> _YOUR TASK_
Copy, from the material below, each line where "state" shows up.

+++ PROVIDED DATA

the gas-phase dissociation H2SO4 → SO2(OH) + OH, parent molecule: sulfuric acid by B2GP-PLYP-D3(BJ)//ωB97X-D3(BJ) (remark: not checked against measurements) => ΔE_diss(0 K) 3.75 eV
wurtzite CdSe (P63mc), Si on Se's site, with the pure elements as reservoirs by r²SCAN+rVV10 with HSE06 band edges (remark: not checked against measurements) => formation energy ΔEf with the Fermi level at the center of the bandgap 4.22 eV, most stable charge state with the Fermi level at midgap 0.00 e
amorphous oxide with a metal composition of In:Ga:Zn = 1:1:2, O atom (bonded to 1 In, 1 Ga and 1 Zn; 3.76 Å from the defect) at interstitial H (charge -1; as a hydroxyl; nearest metals In at 2.5 Å, In at 2.6 Å, In at 2.8 Å, Zn at 2.8 Å and Ga at 3.0 Å) by HSE06 on r²SCAN geometries (remark: such values missed their lab check; a learned potential made the glass; metals trap two of the electrons, and in HSE06 such forms are almost never as stable as charge +1; includes a lasting rearrangement of the glass) => NQCC C_Q for ¹⁷O 4.44 MHz
beta-Si3N4 (P6_3/m, no. 176), Al–C complex (Al_{Si}–C_{Si}), charge 0, spin 1/2, about C1 symmetry, nucleus: C with 3 N at 1.35 to 1.41 Å, part of the defect, 2.58 Å from the atom with the most spin by DD-PBE0 on HSE06 geometries => carbon-13 contact hyperfine coupling 0.15 MHz, b(¹³C) (where A∥ = a + 2b) 0.78 MHz, spin-up minus spin-down electron count in the atom's Voronoi cell -0.001 electrons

1. nickel monosilicide (NiSi) (No. 62), Ag diffusion by exchange with a vacancy, replacing nickel, paired with a nickel vacancy, b the shortest and c the longest axis: DFT (r2SCAN) (remark: not checked against measurements; an upper bound; activation energies built on it missed their lab check) energy barrier for migration parallel to [010] 2.63 eV, Em (3D), upper bound 2.71 eV, maximum saddle-point energy of the dopant-moving jumps, with the lowest dopant–vacancy pair as zero 1.22 eV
DFT results

MnO3Y (space group R-3c, rhombohedral) / PBE / highest spin magnetic moment among all atomic sites 3.278 Bohr magnetons [lab value: MnO3Y (hexagonal, P63cm): ordered moment = 2.9 μB (for Mn, 30 K, neutron powder diffraction)]
Co3Na3O8Te (space group C2/m, monoclinic) / r²SCAN / highest spin magnetic moment among all atomic sites 2.950 Bohr magnetons
TiMo2ReS8 (space group P3m1), on the lattice of ZrMo2ReS8 / LDA / highest spin magnetic moment among all atomic sites 0.001 Bohr magnetons
AlCr4CuS8 (space group F-43m, cubic), +1.5% biaxial strain in the (001) plane, other dimensions held / PBE / highest spin magnetic moment among all atomic sites 2.698 Bohr magnetons / total energy per atom referenced to zero strain 4.976 meV atom⁻¹ / average in-plane normal stress (+ tensile, − compressive) 2.912 GPa [lab value: unstrained AlCr4CuS8 (F-43m): ordered moment = 2.2 μB (for Cr, 2 K, powder neutron diffraction)]
Cl6CrRu, free-standing 2D crystal / PBE / highest spin magnetic moment among all atomic sites 2.777 Bohr magnetons
Cr2Fe2NiO8 (space group Cmce, orthorhombic) / PBE+U / highest spin magnetic moment among all atomic sites 4.260 Bohr magnetons
F5O7V6 (space group C2, monoclinic) / HSE06 / highest spin magnetic moment among all atomic sites 1.527 Bohr magnetons
SSe3V2, free-standing 2D crystal / PBEsol / highest spin magnetic moment among all atomic sites 0.822 Bohr magnetons
Cs2F5Ni (space group C2/m, monoclinic) / r²SCAN / highest spin magnetic moment among all atomic sites 2.160 Bohr magnetons
Ge2Mn2O7Rb2 (space group P-31m, trigonal) / r²SCAN / highest spin magnetic moment among all atomic sites 4.550 Bohr magnetons
CsMnI3 (space group P63/mmc), +1% biaxial strain in the (0001) plane / PBE / highest spin magnetic moment among all atomic sites 4.226 Bohr magnetons / total energy per atom referenced to zero strain 0.426 meV atom⁻¹ / average in-plane normal stress (+ tensile, − compressive) 0.210 GPa [lab value: unstrained CsMnI3 (P63/mmc): ordered moment = 3.7 μB (for Mn, at a low temperature, by neutron scattering)]
spinel Cr2O4Zn, +2.4% biaxial strain in the (001) plane / LDA+U (remark: not the ground state) / highest spin magnetic moment among all atomic sites 2.943 Bohr magnetons
O6Pb2TaTi (space group P4/mmm, tetragonal), +0.8% uniaxial strain along [110] / PBEsol (remark: doubtful) / highest spin magnetic moment among all atomic sites 0.001 Bohr magnetons
CeOTe (space group P3m1, trigonal) / HSE06 / highest spin magnetic moment among all atomic sites 0.302 Bohr magnetons
Co2FeMn3O8 (space group R-3m, rhombohedral) / r²SCAN / highest spin magnetic moment among all atomic sites 4.100 Bohr magnetons
spherocobaltite (CCoO3), spins ferromagnetic / PBE / highest spin magnetic moment among all atomic sites 2.624 Bohr magnetons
Computed values

We ran DFT (PBE) on a two-dimensional (2D) nanosheet of TiBr3 and found that its lattice parameter a is 6.490 Å.

When tetragonal MoCrAl (space group I4mm, No. 107) is calculated with DFT (PBEsol), the lattice parameter a is 3.067 Å and the unit-cell parameter c is 8.797 Å.

We ran DFT (PBE) on Mo substituting for Nb in TaNbC2 (space group R-3m) (1 in 7) and found that its lattice parameter a is 3.164 Å, its unit-cell parameter c is 15.49 Å, its average nearest-neighbor distance at the 6-coordinate dopant site is 2.253 Å and its lattice volume change on a per-atom basis is -0.514 %.

We ran DFT (PBEsol) on Sb on the Te site (site 3 of 3) in monoclinic Mg2Zn2SeTe3 (space group Pm, No. 6) (+2% biaxial strain in the (001) plane ({0001} of the parent hexagonal lattice), 1 in 12 substituted) and found that its lattice parameter a is 7.520 Å, its unit-cell edge length b is 4.413 Å, its unit-cell parameter c is 7.618 Å, its average nearest-neighbor distance at the 4-coordinate dopant site is 2.717 Å and its lattice volume change on a per-atom basis is 0.359 %.

We ran DFT (PBE) on substitutional Zn in tetragonal Ni (space group I4/mmm, No. 139) (biaxial ε_∥ = +1.5% on (001), 3.7% Zn) and found that its lattice parameter a is 2.525 Å, its unit-cell parameter c is 3.472 Å, its average nearest-neighbor distance at the 12-coordinate dopant site is 2.516 Å and its lattice volume change on a per-atom basis is 0.560 %.

We ran PBE+D3(BJ) on monoclinic BiSb3Se4Te2 (space group Pm, No. 6) and found that its lattice parameter a is 7.168 Å, its unit-cell edge length b is 4.128 Å, its unit-cell parameter c is 9.876 Å, its mass density is 6.706 g cm⁻³, its mean nearest-neighbour distance is 2.852 Å and its angle between the a and c axes of the conventional cell is 103.9 degrees.

When tetragonal Ti2NbN3 (space group I4/mmm, No. 139) is calculated with DFT (PBEsol), the lattice parameter a is 3.024 Å, the unit-cell parameter c is 12.79 Å, the mass density is 6.553 g cm⁻³, the mean nearest-neighbour distance is 2.097 Å and the shortest nearest-neighbor distance is 2.077 Å.

When S on the N site (next to 3 Si) in hexagonal ordered Sn1.5Si1.5N4 (space group P-6, No. 174) (1/16 substitution) is calculated with r2SCAN meta-GGA, the lattice parameter a is 8.491 Å, the unit-cell parameter c is 3.137 Å, the average nearest-neighbor distance at the 3-coordinate dopant site is 2.162 Å and the lattice volume change on a per-atom basis is 6.507 %.

When C on the N site (next to 4 Nb and 2 Ta) in orthorhombic ordered Ta0.5Nb0.5N (space group Pmm2, No. 25) (1/16 substitution) is calculated with DFT (PBEsol), the lattice parameter a is 2.862 Å, the unit-cell edge length b is 2.935 Å, the unit-cell parameter c is 5.087 Å, the average nearest-neighbor distance at the 6-coordinate dopant site is 2.215 Å and the lattice volume change on a per-atom basis is 0.268 %.

When CdHgZnTe3 (space group Imm2) is calculated with r2SCAN meta-GGA, the lattice parameter a is 4.522 Å, the unit-cell edge length b is 4.530 Å, the unit-cell parameter c is 19.34 Å, the mass density is 6.383 g cm⁻³, the mean nearest-neighbour distance is 2.752 Å and the shortest nearest-neighbor distance is 2.678 Å.

We ran DFT (PBEsol) on HfNb2CN2 (space group P-3m1) and found that its lattice parameter a is 3.143 Å and its unit-cell parameter c is 7.706 Å.

When As substituting for Se in ThOSe (space group P4/nmm) (1 in 8) is calculated with r2SCAN meta-GGA, the lattice parameter a is 4.033 Å, the unit-cell parameter c is 7.121 Å, the average nearest-neighbor distance at the 13-coordinate dopant site is 3.260 Å and the lattice volume change on a per-atom basis is 0.444 %.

{"formula": "YSc3Al4", "sg": "Pmma", "xc": "DFT-r2SCAN", "Bader partial charge averaged over Y sites [e]": 1.26, "Bader partial charge averaged over Sc sites [e]": 1.28, "Bader partial charge averaged over Al sites [e]": -1.27}
{"formula": "AgGaP₂S₆", "sg": "C2, no. 5", "xc": "r2SCAN+rVV10 shifted to the HSE06 gap", "refractive index along c* at a wavelength of 589 nm": 2.45, "b-axis refractive index at 589 nm": 2.93, "refractive index n_a at 589 nm": 2.93}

++++++

> _TASK RESPONSE_
wurtzite CdSe (P63mc), Si on Se's site, with the pure elements as reservoirs by r²SCAN+rVV10 with HSE06 band edges (remark: not checked against measurements) => formation energy ΔEf with the Fermi level at the center of the bandgap 4.22 eV, most stable charge state with the Fermi level at midgap 0.00 e
spinel Cr2O4Zn, +2.4% biaxial strain in the (001) plane / LDA+U (remark: not the ground state) / highest spin magnetic moment among all atomic sites 2.943 Bohr magnetons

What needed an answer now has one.